Free association connects the poems to one another as language and memory intersect, and Bhowmik often draws from pop culture to share where her memory has been. Throughout this collection, Bhowmik learns about the cruelties that exist in both American and Bangladeshi worlds without any prior guidance or instruction on how to survive them.

On winning the Starrett Poetry Prize, Bhowmik said she is “[reminded] that my younger selves were worthy of existing and having their stories told when I often questioned whether my experiences mattered—I was just a brown girl trying to stay alive. I hope that readers who feel similarly also remember that their stories and their presence are valuable.”
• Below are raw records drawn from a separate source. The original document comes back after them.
Calculated properties

DFT (PBEsol) run on Ti (P63/mmc), randomly placed interstitial C atoms, 6.2 per 100 lattice sites finished: shortest C–C distance = 2.97 Å, closest C···Ti contact = 2.06 Å, shortest Ti–Ti distance = 2.76 Å
DFT (PBEsol) run on TaN (Fm-3m, No. 225), randomly placed C atoms on N sites, 5.8 per 100 lattice sites, or 12% of the N sites (remark: the perfect host distorts too) finished: shortest C–C distance = 3.01 Å, closest C···N contact = 2.92 Å, closest C···Ta contact = 2.12 Å, shortest N–N distance = 2.83 Å, closest N···Ta contact = 2.10 Å, shortest Ta–Ta distance = 2.77 Å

cm⁻¹ and a 5th highest guest harmonic frequency in the frozen-host approximation of 100 cm⁻¹. According to r2SCAN+rVV10, one Ar atom in a-SiN:H with 20 at.% H (Si44N62H26 model) (transition state at the bottleneck of one cell, ring of 6 Si and 6 N atoms, centered 1.03 Å from the nearest atom of the unperturbed glass, shortest contact Ar–H 2.16 Å) (remark: the glass is a bond-switching model) has a harmonic wavenumber ν̃ of the highest-frequency guest mode in a rigid glass matrix of 320 cm⁻¹ and a 2nd highest harmonic vibrational wavenumber of the guest in the rigid glass of 260 cm⁻¹. At the r2SCAN+rVV10 level, one H2O molecule in phosphosilicate glass (P/Si molar ratio 0.125, simulated as Si32P4O74) (TS geometry, bottleneck site of one supercell, within a ring formed by 7 Si, 2 P and 9 O atoms, centred 2.13 Å from the closest atom of the undistorted network, shortest contact H···O = 1.72 Å) (remark: the glass is a bond-switching model) shows a harmonic wavenumber ν̃ of the highest-frequency guest mode in a rigid glass matrix of 3840 cm⁻¹, a 2nd highest harmonic vibrational wavenumber of the guest in the rigid glass of 3460 cm⁻¹, a 3rd highest harmonic frequency of the guest (host atoms fixed) of 1600 cm⁻¹, a 4th highest guest harmonic frequency in the frozen-host approximation of 770 cm⁻¹, a 5th highest guest harmonic frequency in the frozen-host approximation of 450 cm⁻¹ and a 6th highest guest harmonic frequency in the frozen-host approximation of 370 cm⁻¹. According to r2SCAN+rVV10, one H2O molecule in vitreous Zr2Al2O7 (static geometry at the minimum-energy site of one simulation cell, centre 1.93 Å from the closest atom of the guest-free glass, closest contact H···O = 1.76 Å) (remark: a learned potential made the glass; for the intact gas, which may also react with the glass) has a harmonic wavenumber ν̃ of the highest-frequency guest mode in a rigid glass matrix of 3110 cm⁻¹, a 2nd highest harmonic vibrational wavenumber of the guest in the rigid glass of 2990 cm⁻¹, a 3rd highest harmonic frequency of the guest (host atoms fixed) of 1600 cm⁻¹, a 4th highest guest harmonic frequency in the frozen-host approximation of 1100 cm⁻¹, a 5th highest guest harmonic frequency in the frozen-host approximation of 830 cm⁻¹ and a 6th highest guest harmonic frequency in the frozen-host approximation of 760 cm⁻¹. At the r2SCAN+rVV10 level, one H2O molecule in vitreous InGaZnO4 (static geometry at the minimum-energy site of one simulation cell, centre 2.07 Å from the closest atom of the guest-free glass, closest contact H···O = 1.62 Å) (remark: a learned potential made the glass; for the intact gas, which may also react with the glass) shows a harmonic wavenumber ν̃ of the highest-frequency guest mode in a rigid glass matrix of 3250 cm⁻¹, a 2nd highest harmonic vibrational wavenumber of the guest in the rigid glass of 2800 cm⁻¹, a 3rd highest harmonic frequency of the guest (host atoms fixed) of 1560 cm⁻¹, a 4th highest guest harmonic frequency in the frozen-host approximation of 1070 cm⁻¹, a 5th highest guest harmonic frequency in the frozen-host approximation of 1030 cm⁻¹ and a 6th highest guest harmonic frequency in the frozen-host approximation of 670 cm⁻¹.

First-principles data

Crystal	Symmetry	Case	Method	Result	experimental value
NbMoS3Se	P3m1	+0.75% uniaxial strain along [11-20]	r²SCAN+D3(BJ)	lattice parameter a 3.286 angstrom; c lattice constant 12.35 angstrom; ρ 5.208 g cm⁻³; mean nearest-neighbour (NN) spacing 2.455 angstrom; minimum distance from Se to its nearest neighbors 2.527 angstrom; longest center-to-vertex distance in the Se coordination polyhedron 2.534 angstrom	-
Cd2HgS2Te	Imm2	(010) biaxial strain, ε = +1.5%	HSE06	lattice parameter a 4.399 angstrom; lattice parameter b 12.80 angstrom; c lattice constant 6.182 angstrom; ρ 5.886 g cm⁻³; mean nearest-neighbour (NN) spacing 2.611 angstrom; minimum distance from Hg to its nearest neighbors 2.591 angstrom	-
Ti3ZnIn2	P4/mmm	-	r²SCAN	lattice parameter a 2.948 angstrom; c lattice constant 12.22 angstrom; ρ 6.860 g cm⁻³; mean nearest-neighbour (NN) spacing 2.846 angstrom; average distance between Ti and its 12 nearest neighbours 2.927 angstrom	-
Al3PSb2	I-4m2	(001) biaxial strain, ε = -4.5%	r²SCAN	lattice parameter a 4.014 angstrom; c lattice constant 18.56 angstrom; ρ 3.947 g cm⁻³; mean nearest-neighbour (NN) spacing 2.503 angstrom; minimum distance from Al to its nearest neighbors 2.405 angstrom; longest center-to-vertex distance in the Al coordination polyhedron 2.606 angstrom	-
RbIF	I4/mmm	-	HSE06	lattice parameter a 4.228 angstrom; c lattice constant 21.00 angstrom; ρ 4.094 g cm⁻³; mean nearest-neighbour (NN) spacing 2.667 angstrom; average distance between I and its 2 nearest neighbours 2.673 angstrom	-
BaCaPCl	R3m	-	r²SCAN	lattice parameter a 4.417 angstrom; c lattice constant 21.59 angstrom; ρ 3.329 g cm⁻³; mean nearest-neighbour (NN) spacing 3.017 angstrom	-
Na2CdGeSe4	I-42m	-	GGA-PBEsol	lattice parameter a 7.516 angstrom; c lattice constant 6.670 angstrom; ρ 4.821 g cm⁻³; mean nearest-neighbour (NN) spacing 2.604 angstrom; average distance between Se and its 2 nearest neighbours 2.530 angstrom	-
LiBiS2	R-3m	(0001) biaxial strain, ε = +0.75%	r²SCAN	lattice parameter a 3.987 angstrom; c lattice constant 18.82 angstrom; ρ 5.383 g cm⁻³; mean nearest-neighbour (NN) spacing 2.765 angstrom; minimum distance from S to its nearest neighbors 2.743 angstrom; longest center-to-vertex distance in the S coordination polyhedron 2.830 angstrom	-
Cd2Sn2P3Sb	C2	-	r²SCAN	lattice parameter a 13.33 angstrom; lattice parameter b 6.060 angstrom; c lattice constant 6.122 angstrom; ρ 5.087 g cm⁻³; mean nearest-neighbour (NN) spacing 2.577 angstrom; lattice angle β of the conventional cell 116.6 deg	-
BeZnTe2	R3m	(0001) biaxial strain, ε = +4.5%	r²SCAN	lattice parameter a 4.353 angstrom; c lattice constant 20.03 angstrom; ρ 4.995 g cm⁻³; mean nearest-neighbour (NN) spacing 2.532 angstrom; minimum distance from Te to its nearest neighbors 2.437 angstrom; longest center-to-vertex distance in the Te coordination polyhedron 2.664 angstrom	-
HgZnTe2	R3m	-	r²SCAN	lattice parameter a 4.479 angstrom; c lattice constant 44.13 angstrom; ρ 6.771 g cm⁻³; mean nearest-neighbour (NN) spacing 2.715 angstrom	-
NbMoSeTe3	P3m1	(0001) biaxial strain, ε = +1.5%	r²SCAN+rVV10	lattice parameter a 3.616 angstrom; c lattice constant 13.75 angstrom; ρ 6.940 g cm⁻³; mean nearest-neighbour (NN) spacing 2.708 angstrom; minimum distance from Nb to its nearest neighbors 2.614 angstrom; longest center-to-vertex distance in the Nb coordination polyhedron 2.819 angstrom	-
ThCdNAs	R-3m	-	HSE06	lattice parameter a 4.185 angstrom; c lattice constant 32.94 angstrom; ρ 8.641 g cm⁻³; mean nearest-neighbour (NN) spacing 2.445 angstrom; minimum distance from Th to its nearest neighbors 2.279 angstrom; longest center-to-vertex distance in the Th coordination polyhedron 2.473 angstrom	-
S	Cmme	at 2 GPa	HSE06+D3	lattice parameter a 3.792 angstrom; lattice parameter b 9.437 angstrom; c lattice constant 4.962 angstrom; ρ 2.399 g cm⁻³; mean nearest-neighbour (NN) spacing 1.857 angstrom; minimum distance from S to its nearest neighbors 1.857 angstrom	S (octahedral (orthorhombic), Fddd) at ambient pressure: density 2.07 g/cm³ (273 K)
Cs3TaO2S2	Imm2	at 1.5 GPa	r²SCAN	lattice parameter a 6.700 angstrom; lattice parameter b 10.53 angstrom; c lattice constant 7.108 angstrom; ρ 4.474 g cm⁻³; mean nearest-neighbour (NN) spacing 2.420 angstrom; minimum distance from O to its nearest neighbors 1.804 angstrom	-
V2MoO8	Cmm2	-	r²SCAN	lattice parameter a 3.641 angstrom; lattice parameter b 19.15 angstrom; ρ 3.745 g cm⁻³; mean nearest-neighbour (NN) spacing 1.719 angstrom	a = 3.62, b = 19.4, c = 4.13 Å (diffraction, on the paper's own axes)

Computed values

| Crystal | Symmetry | System | Theory | Remark | Result |
|---|---|---|---|---|---|
| Hf3VSe8 | C2/m | sheet, 2 layers | PBE+D3(BJ) | doubtful | electronic DOS in a window of about ±0.2 eV centered on the Fermi energy 0.487 states/eV per atom |
| Cd₃SSe₂ | I4̄m2, no. 119 | - | PBEsol | doubtful: it includes the strain energy of another functional's geometry | ΔE_f -0.6 eV atom⁻¹ |
| V3Bi2 | R-3m | - | rev-vdW-DF2 | - | electronic DOS in a window of about ±0.4 eV centered on the Fermi energy 0.942 states/eV per atom |
| MgIn3 | R-3m | - | r2SCAN | - | average volume per atom 24 A^3/atom |
| ordered AuBr₀.₅Cl₀.₅ | I4₁md, no. 109 | - | PBE | - | electron band mass 1.07 m₀ |
| α-quartz GeO₂(0001) surface | - | 7.7 Å thin film | LDA | - | EA 5.9 eV |
| TaWS3Te | P3m1 | neutral W interstitial, 24-atom cell, from the pure elements | rev-vdW-DF2 | - | defect formation energy 1.0 eV |
| Pb₂SnSe₂Te(100) surface | Imm2, no. 44 | 4.4 Å thin film | HSE06 | - | theoretical smallest valence-to-conduction band gap at the same k-point 1.669 eV |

Bhowmik is a 2022 Kundiman Fellow and a 2018 AWP Intro Journals Project Winner in Poetry, and she earned her MFA from Virginia Tech. She has received awards from the Kimmel Harding Nelson Center for the Arts, the Community of Writers, the New York State Summer Writers Institute, the Fine Arts Work Center in Provincetown, Frost Place, the Indiana University Writers’ Conference, the Eckerd College Writers’ Conference, the Juniper Summer Writing Institute, among others. Her poetry and prose have appeared in POETRY, Hayden’s Ferry Review, diode poetry journal, The Sun, DIAGRAM, Indiana Review, New South, Quarterly West, Salt Hill, Nashville Review, Crab Orchard Review, Slice Magazine, Zone 3, The Normal School, Copper Nickel, and elsewhere.